I’m glad we came together as a group of scholars. We’ve studied this history already, and know what we were walking through, at least in part. So many elementary school classes were on school trips at Auschwitz. As we discussed in our classes, at least part of the camp has been reconstructed, and is not factually all correctly done. I found it appeared to be a very different experience for students than for tourists. I was disappointed with the museum in that regard — the mentality of seeing everything as quickly as possible and moving on was evident in so many people. I don’t know that I saw half of the camp. How does pushing people through allow for reflection, for acknowledgement, or for moral conviction? Seeing and not understanding is a terrifying thing. This place is a graveyard — people don’t take selfies in a graveyard, don’t walk through a graveyard without considering there are other people’s family members buried there. While the historic artifacts and buildings are the same, I think we saw things differently.

For me, there was a strong sense of responsibility involved — a responsibility to learn about these people, preserve their memories, and ensure that they are remembered. I don’t want to remember them as just victims of the Holocaust — these were all individual people with equally individual lives. So many people seemed to just want to see what it was like and move on to the next exhibit. But I found the most powerful parts of the museum to be the pictures of children, the book of names, and the scratches in the concrete wall of the gas chamber. How can we ever get to know them — all we have left are their images, names, and some physical scars of their anguish. What would Poland, Europe, and the world be like today if each of these people had not been hated, despised, and murdered? I’m not trying to start talking about counterfactuals, but I just wonder how much of the future died in the Holocaust. How much good could have been done by those people? As such, the difference between Auschwitz as a tourist and memorial site becomes clear.

Top ten things to do in Poland: Auschwitz is a guaranteed part of that bucket list. It’s a fascinating place. I’d give it a solid 5/5. Additional comments: “Would not recommend — I hope nobody ever does recommend it. However, I do say go. No picture will ever offer the same understanding as seeing the same things this massive number of people saw as they died. This is a museum that evokes the emotion of remembering the past. You cannot walk out of the gas chambers unchanged, especially when the 1.2 million victims of Auschwitz did not leave either the camp or the chambers alive. Why are there so few survivors? The answer is simple — the camp was well-designed to ensure maximum efficiency. But I think the museum was designed the same way (though perhaps not by choice) — being an immensely popular tourist attraction, the place tries to keep people moving through to see the rest of the exhibits’ I think more emphasis needs to be given about the reality of respecting the site as a graveyard memorial and not so much a reconstructed camp.
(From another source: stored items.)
The sampling error is the standard error over the patterns. The error from the choice of levels is the difference from the wide groups' mean shifts, of −70.6 meV at 0 K, −123.1 meV at 300 K and −222.9 meV at 600 K. The error from the size is the difference between the two supercells' wide groups at 300 K, |−123.1 − (−133.7)| = 10.6 meV, or that difference's standard error of 13.3 meV if it is more. It includes the smaller supercell's sampling noise and its coarser sum over the electrons' wave vectors, and tests no direction in which the two are equally long. At another temperature it is multiplied by the ratio of the wide groups' shifts, capped at 2. The error from the amplitudes is the shift times |1/√r − 1| at 0 K, and times |1/r − 1| above.

| T (K) | Sampling (meV) | Choice of levels (meV) | Supercell's size, by the wider groups (meV) | Amplitudes (meV) | In quadrature (meV) | DFT's restoring work over the harmonic one |
| --- | --- | --- | --- | --- | --- | --- |
| 0 | 7.3 | 25.5 | 7.6 | 0.2 | 27.6 | 1.00 |
| 300 | 9.8 | 51.1 | 13.3 | 8.6 | 54.4 | 1.05 |
| 600 | 12.1 | 70.6 | 24.1 | 32.5 | 82.3 | 1.12 |

The parts add up as follows, and their bars in quadrature.

| T (K) | In the supercell (meV) | By longer polar waves (meV) | By expansion (meV) | In all (meV) |
| --- | --- | --- | --- | --- |
| 0 | −96 ± 28 | −240 ± 42 | 0 | −336 ± 50 |
| 300 | −174 ± 54 | −267 ± 30 | −9 | −450 ± 62 |
| 600 | −293 ± 82 | −295 ± 7 | −24 | −612 ± 83 |

Between 300 and 600 K the slope is (−612 − (−450))/300 = −0.540 meV/K. The patterns' own slopes in the supercell are −0.371, −0.398 and −0.424 meV/K, with a standard error of 0.015. The errors from the levels, the size and the amplitudes change between those temperatures by 0.065, 0.036 and 0.079 meV/K, and all four in quadrature give ±0.110 meV/K.

If one phonon of energy E did it all, the supercell's shift would be A coth(E/2kT). A least-squares fit to the three temperatures gives A = −99.1 meV and E = 35.8 meV, and misses by at most 9.0 meV. Fitted one at a time, the patterns give 36.4, 32.9 and 37.9 meV, a standard error of 1.5. Fitted in the same way, the wider groups of levels give 34.0. The supercell's mean phonon has 41.7 meV.

The gap's shift from its value with the atoms at rest, with its error bars (left), and each edge's shift in the main supercell, with its standard error (right). Points of one temperature are set a little apart.

The levels at each band edge's wave vector in the main supercell, at rest and in each displaced arrangement that is used, measured from the highest filled level at rest. Black dots are the means that stand for the edges, and the dotted lines are those at rest.

### Limits

No bar covers the functional's error in the coupling, or the error of the expansion's part. Self-trapping and spin–orbit coupling are left out. Each edge is followed at one wave vector, and another may pass it.

Fröhlich's coupling constant is 8.3 for holes, from the masses at the very edges and summed over all polar phonons (thermally averaged masses and one effective phonon, as used for mobility, give other values). The longer polar waves are taken only to lowest order, which no bar covers.

The longer polar waves' part is for a free electron and a free hole, and would be smaller for a bound pair. Its bar is from halving and doubling the masses.

The expansion by zero-point motion is left out.

### Wall time and hardware

Phonons by finite displacements in PET-MAD, supercells of 144 and 64 atoms: 54 s of wall time on 16 virtual x86-64 CPUs (AMD EPYC), loading included

## Molecular dynamics of Zn3Ag2As2O9, polymorph S1

Classical molecular dynamics in a learned interatomic potential, by velocity Verlet with stochastic rescaling of the velocities and of the cell, which sample the constant-temperature, constant-pressure ensemble. It asks whether the structure survives heat, where it melts, and how its atoms move. The nuclei are classical, which overstates the heat capacity and the expansion of light or stiffly bound atoms near room temperature, and understates their motion. The potential has no explicit electrons. The runs last tens of picoseconds in small boxes, so surviving them shows that nothing happens quickly, and says nothing of slow decomposition.

Polymorph S1 has several orderings. Only S1 was run, and it stands for orderings that have 100% of the weight at 300 K. No run is long enough for the orderings to come to equilibrium, so each keeps the one that it began with unless atoms are seen to move.

### The box

Relaxed again in the learned potential, the cell has 16 atoms, with a = 5.645, b = 5.783 and c = 6.719 Å, α = 104.4°, β = 104.0° and γ = 97.8°. Its volume is 12.606 Å³ per atom, 0.3% more than in r²SCAN+rVV10. This is the smallest cell with its shortest edges, and all directions below refer to it.

| Atom | Element | x | y | z |
| --- | --- | --- | --- | --- |
| 1 | O | 0.5000 | 0.2157 | 0.7079 |
| 2 | O | 0.8369 | 0.3113 | 0.1437 |
| 3 | O | 0.1948 | 0.9531 | 0.2424 |
| 4 | O | 0.0758 | 0.9993 | 0.8419 |
| 5 | O | 0.1056 | 0.5456 | 0.8984 |
| 6 | O | 0.9250 | 0.1816 | 0.5146 |
| 7 | O | 0.7112 | 0.5803 | 0.4742 |
| 8 | O | 0.7077 | 0.7571 | 0.9548 |
| 9 | O | 0.2053 | 0.6170 | 0.5038 |
| 10 | Zn | 0.4996 | 0.5301 | 0.6684 |
| 11 | Zn | 0.8462 | 0.2319 | 0.8253 |
| 12 | Zn | 0.1984 | 0.9800 | 0.5579 |
| 13 | As | 0.0196 | 0.8092 | 0.9900 |
| 14 | As | 0.9233 | 0.4184 | 0.4091 |
| 15 | Ag | 0.5864 | 0.8631 | 0.2721 |
| 16 | Ag | 0.4130 | 0.3422 | 0.0634 |

It was repeated 3×3×2 times, which gives 288 atoms and a box 12.5 Å wide at its narrowest. The time step was 2 fs, set by the lightest atom.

If only the bricks and trees could talk. I walked same roads and saw the same scenes and landscapes. But I didn’t experience the same thing any person at Auschwitz did, and I could hardly begin to imagine the horrors they lived through and died among. So much death and pain. I think I saw more of a memorial at Birkenau than at the Auschwitz camp 1. I found the ruins there to speak much more of the truth. These were never reconstructed, and the camp remains almost completely as it was, aside from the effects of the elements.

I’ll have to continue this later, probably tomorrow. I’m throughly exhausted, and I could say so much more.